• Task goal: From the entries below, reproduce exactly the line containing "result | expt. |", the line containing "Å³/atom | - |", and every line in between, with nothing added.

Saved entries

————————

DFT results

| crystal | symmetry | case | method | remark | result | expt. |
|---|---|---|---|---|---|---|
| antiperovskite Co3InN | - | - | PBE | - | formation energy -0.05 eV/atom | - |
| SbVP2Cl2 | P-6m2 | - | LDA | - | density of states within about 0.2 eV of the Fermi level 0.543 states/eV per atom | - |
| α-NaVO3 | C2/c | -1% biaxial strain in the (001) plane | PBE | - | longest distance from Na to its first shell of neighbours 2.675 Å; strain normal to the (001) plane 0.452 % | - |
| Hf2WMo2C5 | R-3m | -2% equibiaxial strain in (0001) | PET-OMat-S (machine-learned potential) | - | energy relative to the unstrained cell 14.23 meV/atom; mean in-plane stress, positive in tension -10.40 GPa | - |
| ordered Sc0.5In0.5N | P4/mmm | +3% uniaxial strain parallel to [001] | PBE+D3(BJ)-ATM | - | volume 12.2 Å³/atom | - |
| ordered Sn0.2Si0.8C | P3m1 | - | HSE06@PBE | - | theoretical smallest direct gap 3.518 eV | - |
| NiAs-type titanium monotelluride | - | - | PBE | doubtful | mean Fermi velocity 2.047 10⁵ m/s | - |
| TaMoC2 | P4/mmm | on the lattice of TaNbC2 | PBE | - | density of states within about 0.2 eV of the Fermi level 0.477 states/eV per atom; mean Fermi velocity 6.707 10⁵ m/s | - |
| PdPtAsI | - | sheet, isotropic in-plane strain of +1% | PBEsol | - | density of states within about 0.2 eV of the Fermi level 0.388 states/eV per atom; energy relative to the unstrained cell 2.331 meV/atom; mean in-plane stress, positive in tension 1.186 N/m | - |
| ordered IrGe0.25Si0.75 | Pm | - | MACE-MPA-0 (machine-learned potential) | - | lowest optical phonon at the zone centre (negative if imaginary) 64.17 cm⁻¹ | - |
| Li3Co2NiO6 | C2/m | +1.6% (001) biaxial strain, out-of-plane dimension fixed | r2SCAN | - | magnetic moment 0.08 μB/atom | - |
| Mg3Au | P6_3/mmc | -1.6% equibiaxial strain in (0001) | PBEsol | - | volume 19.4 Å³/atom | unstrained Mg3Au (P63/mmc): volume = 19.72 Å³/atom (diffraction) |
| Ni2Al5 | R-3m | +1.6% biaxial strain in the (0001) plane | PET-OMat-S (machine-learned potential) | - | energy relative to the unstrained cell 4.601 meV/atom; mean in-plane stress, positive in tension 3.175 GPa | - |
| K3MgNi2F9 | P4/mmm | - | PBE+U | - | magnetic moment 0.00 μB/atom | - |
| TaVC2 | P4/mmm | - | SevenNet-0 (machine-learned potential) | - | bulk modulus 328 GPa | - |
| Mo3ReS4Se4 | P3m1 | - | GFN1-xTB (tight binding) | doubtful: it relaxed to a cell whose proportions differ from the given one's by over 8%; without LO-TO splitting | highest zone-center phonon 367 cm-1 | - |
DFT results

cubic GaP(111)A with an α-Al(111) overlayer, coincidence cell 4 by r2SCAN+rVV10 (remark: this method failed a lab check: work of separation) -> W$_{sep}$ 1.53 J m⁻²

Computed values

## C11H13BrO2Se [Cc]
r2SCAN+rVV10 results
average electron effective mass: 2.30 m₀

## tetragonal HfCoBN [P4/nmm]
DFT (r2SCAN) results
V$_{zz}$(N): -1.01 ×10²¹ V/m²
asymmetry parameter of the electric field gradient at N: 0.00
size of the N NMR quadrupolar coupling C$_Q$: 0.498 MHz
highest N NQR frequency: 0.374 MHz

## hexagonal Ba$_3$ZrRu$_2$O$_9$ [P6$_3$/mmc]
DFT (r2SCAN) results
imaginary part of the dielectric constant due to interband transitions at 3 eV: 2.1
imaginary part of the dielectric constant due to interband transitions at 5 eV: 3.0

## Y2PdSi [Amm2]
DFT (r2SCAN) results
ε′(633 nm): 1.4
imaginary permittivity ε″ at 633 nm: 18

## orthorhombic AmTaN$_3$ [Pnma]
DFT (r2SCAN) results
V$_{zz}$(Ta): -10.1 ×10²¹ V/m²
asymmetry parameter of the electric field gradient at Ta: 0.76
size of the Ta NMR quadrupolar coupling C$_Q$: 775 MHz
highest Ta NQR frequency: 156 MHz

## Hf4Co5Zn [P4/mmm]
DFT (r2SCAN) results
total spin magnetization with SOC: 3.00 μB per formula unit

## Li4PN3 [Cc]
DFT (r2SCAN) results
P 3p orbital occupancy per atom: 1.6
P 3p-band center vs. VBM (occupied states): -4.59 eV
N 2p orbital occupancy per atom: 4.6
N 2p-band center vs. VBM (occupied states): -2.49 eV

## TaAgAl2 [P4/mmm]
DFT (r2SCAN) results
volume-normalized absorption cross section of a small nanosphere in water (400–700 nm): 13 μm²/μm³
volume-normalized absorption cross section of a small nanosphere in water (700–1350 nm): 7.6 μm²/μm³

————————

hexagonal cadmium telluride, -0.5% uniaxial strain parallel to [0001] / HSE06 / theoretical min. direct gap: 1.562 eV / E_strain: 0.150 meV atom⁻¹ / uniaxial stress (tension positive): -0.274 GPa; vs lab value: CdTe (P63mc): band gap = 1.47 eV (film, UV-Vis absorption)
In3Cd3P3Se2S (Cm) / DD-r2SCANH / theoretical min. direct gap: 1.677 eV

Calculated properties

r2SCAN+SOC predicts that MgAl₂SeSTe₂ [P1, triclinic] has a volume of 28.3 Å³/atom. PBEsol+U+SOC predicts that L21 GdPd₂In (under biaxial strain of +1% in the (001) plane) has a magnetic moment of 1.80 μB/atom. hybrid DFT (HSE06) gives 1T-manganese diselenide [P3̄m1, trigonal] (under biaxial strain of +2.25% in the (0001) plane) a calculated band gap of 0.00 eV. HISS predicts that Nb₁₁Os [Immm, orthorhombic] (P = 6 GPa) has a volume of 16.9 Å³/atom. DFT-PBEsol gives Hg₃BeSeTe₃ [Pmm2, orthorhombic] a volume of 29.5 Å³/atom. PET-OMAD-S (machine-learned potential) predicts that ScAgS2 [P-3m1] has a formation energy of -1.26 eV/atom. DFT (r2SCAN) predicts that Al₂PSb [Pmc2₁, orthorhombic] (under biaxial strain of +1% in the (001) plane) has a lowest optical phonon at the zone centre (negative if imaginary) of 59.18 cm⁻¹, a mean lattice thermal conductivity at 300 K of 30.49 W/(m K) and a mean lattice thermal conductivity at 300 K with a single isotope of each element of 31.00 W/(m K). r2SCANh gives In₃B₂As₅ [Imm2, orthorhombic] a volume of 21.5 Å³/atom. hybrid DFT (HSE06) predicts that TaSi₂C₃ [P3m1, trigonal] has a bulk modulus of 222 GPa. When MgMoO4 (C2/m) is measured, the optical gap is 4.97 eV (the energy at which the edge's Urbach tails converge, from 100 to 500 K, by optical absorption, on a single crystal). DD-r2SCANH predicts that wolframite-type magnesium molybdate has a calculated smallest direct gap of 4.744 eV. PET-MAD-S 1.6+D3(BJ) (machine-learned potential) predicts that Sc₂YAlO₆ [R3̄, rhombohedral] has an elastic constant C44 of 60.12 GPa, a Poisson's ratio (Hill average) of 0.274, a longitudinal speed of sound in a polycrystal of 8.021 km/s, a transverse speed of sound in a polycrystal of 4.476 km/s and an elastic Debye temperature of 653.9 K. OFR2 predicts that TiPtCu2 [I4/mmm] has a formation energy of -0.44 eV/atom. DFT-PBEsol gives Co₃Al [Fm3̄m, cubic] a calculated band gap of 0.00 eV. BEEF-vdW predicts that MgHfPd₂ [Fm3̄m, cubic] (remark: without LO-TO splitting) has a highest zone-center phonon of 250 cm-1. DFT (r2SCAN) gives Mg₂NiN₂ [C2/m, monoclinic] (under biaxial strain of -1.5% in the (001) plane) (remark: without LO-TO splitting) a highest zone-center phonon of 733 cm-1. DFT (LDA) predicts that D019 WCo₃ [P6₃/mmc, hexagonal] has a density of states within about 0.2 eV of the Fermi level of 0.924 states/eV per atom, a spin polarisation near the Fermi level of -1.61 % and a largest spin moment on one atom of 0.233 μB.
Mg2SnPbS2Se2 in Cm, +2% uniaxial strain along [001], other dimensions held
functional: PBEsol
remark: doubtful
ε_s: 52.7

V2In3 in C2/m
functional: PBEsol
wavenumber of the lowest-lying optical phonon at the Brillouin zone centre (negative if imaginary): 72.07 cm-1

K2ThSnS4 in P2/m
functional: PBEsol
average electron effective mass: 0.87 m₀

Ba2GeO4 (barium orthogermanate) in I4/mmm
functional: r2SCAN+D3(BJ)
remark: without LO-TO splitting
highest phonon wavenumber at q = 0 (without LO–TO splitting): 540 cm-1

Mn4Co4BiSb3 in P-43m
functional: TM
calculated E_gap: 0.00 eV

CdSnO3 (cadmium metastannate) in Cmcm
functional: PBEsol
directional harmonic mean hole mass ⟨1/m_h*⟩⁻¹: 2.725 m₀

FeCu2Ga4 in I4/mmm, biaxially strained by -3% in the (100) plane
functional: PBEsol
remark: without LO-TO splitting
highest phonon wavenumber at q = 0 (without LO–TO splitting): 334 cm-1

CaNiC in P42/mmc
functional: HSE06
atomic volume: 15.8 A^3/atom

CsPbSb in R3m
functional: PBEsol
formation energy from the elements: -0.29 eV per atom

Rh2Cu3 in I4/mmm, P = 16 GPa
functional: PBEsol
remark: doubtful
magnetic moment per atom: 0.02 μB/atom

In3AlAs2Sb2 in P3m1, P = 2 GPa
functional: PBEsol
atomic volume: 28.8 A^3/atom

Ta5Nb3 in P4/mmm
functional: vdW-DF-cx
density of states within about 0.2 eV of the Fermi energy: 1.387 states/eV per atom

————————

• Solved exercise:
| crystal | symmetry | case | method | remark | result | expt. |
|---|---|---|---|---|---|---|
| antiperovskite Co3InN | - | - | PBE | - | formation energy -0.05 eV/atom | - |
| SbVP2Cl2 | P-6m2 | - | LDA | - | density of states within about 0.2 eV of the Fermi level 0.543 states/eV per atom | - |
| α-NaVO3 | C2/c | -1% biaxial strain in the (001) plane | PBE | - | longest distance from Na to its first shell of neighbours 2.675 Å; strain normal to the (001) plane 0.452 % | - |
| Hf2WMo2C5 | R-3m | -2% equibiaxial strain in (0001) | PET-OMat-S (machine-learned potential) | - | energy relative to the unstrained cell 14.23 meV/atom; mean in-plane stress, positive in tension -10.40 GPa | - |
| ordered Sc0.5In0.5N | P4/mmm | +3% uniaxial strain parallel to [001] | PBE+D3(BJ)-ATM | - | volume 12.2 Å³/atom | - |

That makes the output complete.